African youths must also begin to see investing as part of personal development rather than an activity reserved solely for financial experts. Understanding money today is just as important as understanding technology or communication skills in the modern economy. 

Investment in the Future Starts Today

The economic future of Africa will largely be shaped by its youthful population. With one of the youngest populations in the world, the continent possesses enormous potential for innovation, entrepreneurship, and financial growth. However, this potential can only translate into prosperity if young people have the resources, knowledge, and discipline to build healthier financial habits.

Salaries and side hustles alone are no longer enough to guarantee financial stability.

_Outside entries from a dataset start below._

First-principles data

Calculations on Ba9Nb2(N3)N9 (space group P-1) with r2SCAN meta-GGA yield a formation enthalpy of -0.9 eV/atom.
Calculations on Rb3Pr3ZrS8 (space group R-3m) with r2SCAN+rVV10 yield a formation enthalpy of -2.0 eV/atom.
With r2SCAN+U, we obtain for Ra2Cu3O4Cl2 (space group I4/mmm) a formation enthalpy of -1.8 eV/atom.
With r2SCAN meta-GGA, we obtain for CaY2In2 (space group P4/mbm) a formation enthalpy of -0.5 eV/atom.
Calculations on NaAl2WO6 (space group C2/c) with r2SCAN+U yield a formation enthalpy of -2.7 eV/atom.
Calculations on Cs2Na2P2S6 (space group C2/m) with r2SCAN+rVV10 yield a formation enthalpy of -1.0 eV/atom.
With r2SCAN+rVV10, we obtain for Yb2MnSe4 (space group Fd-3m) a formation enthalpy of -1.6 eV/atom.
With r2SCAN meta-GGA, we obtain for YbAc2Mg (space group Fm-3m) a formation enthalpy of -0.1 eV/atom.
Calculations on Rb3Pr3P4S16 (space group P-1) with r2SCAN+rVV10 yield a formation enthalpy of -1.3 eV/atom.
Calculations on Ba3Sr3As4P2 (space group P-62m) with r2SCAN+rVV10 yield a formation enthalpy of -1.3 eV/atom.
Calculations on Ca2BiAs (space group P4/mmm) with r2SCAN+rVV10 yield a formation enthalpy of -1.0 eV/atom.
With r2SCAN meta-GGA, we obtain for BaCaGa4O8 (space group Imm2) a formation enthalpy of -2.5 eV/atom.
Calculations on V12Al3Sb (space group Pmmm) with r2SCAN meta-GGA yield a formation enthalpy of -0.2 eV/atom.
Calculations on Ti4SnN2Se (space group P-6m2) with r2SCAN meta-GGA yield a formation enthalpy of -1.4 eV/atom.
With r2SCAN meta-GGA, we obtain for La4Ag2Au3 (space group C2/m) a formation enthalpy of -0.6 eV/atom.
Experiment gives CdI2 (hexagonal) a formation enthalpy of -204.2 kJ/mol (298 K). With r2SCAN+rVV10, we obtain for 6H-cadmium(II) iodide (space group P-3m1) a formation enthalpy of -0.7 eV/atom.
Calculations on Rb2MgZn3F12 (space group R-3m) with r2SCAN meta-GGA yield a formation enthalpy of -2.6 eV/atom.
Calculations on Hg2SnBr6 (space group P-1) with r2SCAN+rVV10 yield a formation enthalpy of -0.6 eV/atom.
With r2SCAN meta-GGA, we obtain for Nb2Pd8Pt (space group C2/m) a formation enthalpy of -0.4 eV/atom.
Calculations on Sc3MgC4 (space group Immm) with r2SCAN meta-GGA yield a formation enthalpy of -0.5 eV/atom.
Measurements on PtO2 (phase not stated) find a formation enthalpy of -134 kJ/mol, or -0.464 eV/atom (298 K). Calculations on platinum(IV) oxide (PtO2) (space group R-3m) with r2SCAN+rVV10 yield a formation enthalpy of -0.6 eV/atom.
With r2SCAN+rVV10, we obtain for La3AgO (space group Pnma) a formation enthalpy of -1.3 eV/atom.
In experiments on YCu (Pm-3m), the formation enthalpy is -39 kJ/mol. With r2SCAN meta-GGA, we obtain for YCu (space group Pm-3m) a formation enthalpy of -0.2 eV/atom.
With r2SCAN+rVV10, we obtain for SrMg3I8 (space group R-3m) a formation enthalpy of -1.4 eV/atom.
With r2SCAN meta-GGA, we obtain for Y2ScGaO (space group P4/mmm) a formation enthalpy of -1.6 eV/atom.
Calculations on Rb3NpPu2Se6 (space group C2/m) with r2SCAN+rVV10 yield a formation enthalpy of -1.8 eV/atom.
Calculations on YPt4Ge12 (space group Im-3) with r2SCAN meta-GGA yield a formation enthalpy of -0.3 eV/atom.
Calculations on FeIr (space group C2/m) with r2SCAN meta-GGA yield a formation enthalpy of -0.1 eV/atom.
With r2SCAN meta-GGA, we obtain for Ca3Mg7Pt4 (space group C2/m) a formation enthalpy of -0.7 eV/atom.
Calculations on Ag3Zn (space group P4/mmm) with r2SCAN meta-GGA yield a formation enthalpy of 0.0 eV/atom.
With r2SCAN meta-GGA, we obtain for Ca3Cu7Ge4 (space group Imm2) a formation enthalpy of -0.3 eV/atom.
With r2SCAN meta-GGA, we obtain for Sr4Mg6F19 (space group I23) a formation enthalpy of -3.8 eV/atom.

Strategic investments across various financial platforms can gradually provide the protection, opportunities, and independence that secure the future of young Africans. Therefore, conversations around money must increasingly move toward ownership, investment, and wealth creation.

Ultimately, the journey into investing does not require perfection. It simply requires a willingness to start learning and the discipline to remain consistent. A young African does not need to become wealthy before investing; rather, investing itself can become one of the pathways toward financial security, and the best time to start that journey is now.

In an article on CNBC, Ryan Ermey shares a story about Warren Buffett’s concept of investment. He notes that back in 1999, at Berkshire’s annual meeting, Buffett fielded a question from a shareholder on how to make $30 billion, Buffett’s approximate net worth at the time.

“Start young,” Buffett said, with a chuckle.

We started building this little snowball on top of a very long hill,” he added. “So we started at a very early age in rolling the snowball down, and of course … the nature of compound interest is that it behaves like a snowball.”

Compounding interest is the phenomenon by which you earn a return on your principal, and then on your principal plus your earnings, and so on and so on, which investing pros often describe as “magic.”

And the “trick” to building a big snowball, Buffett said, is “to have a very long hill, which means either starting very young or living to be very old.”

So there is no better time for young Africans to start investing than now.

Stocks, shares, and money market investments are no longer strange concepts meant only for economists or financial institutions. They are practical financial tools capable of helping ordinary young Africans transition from merely earning income to building lasting wealth.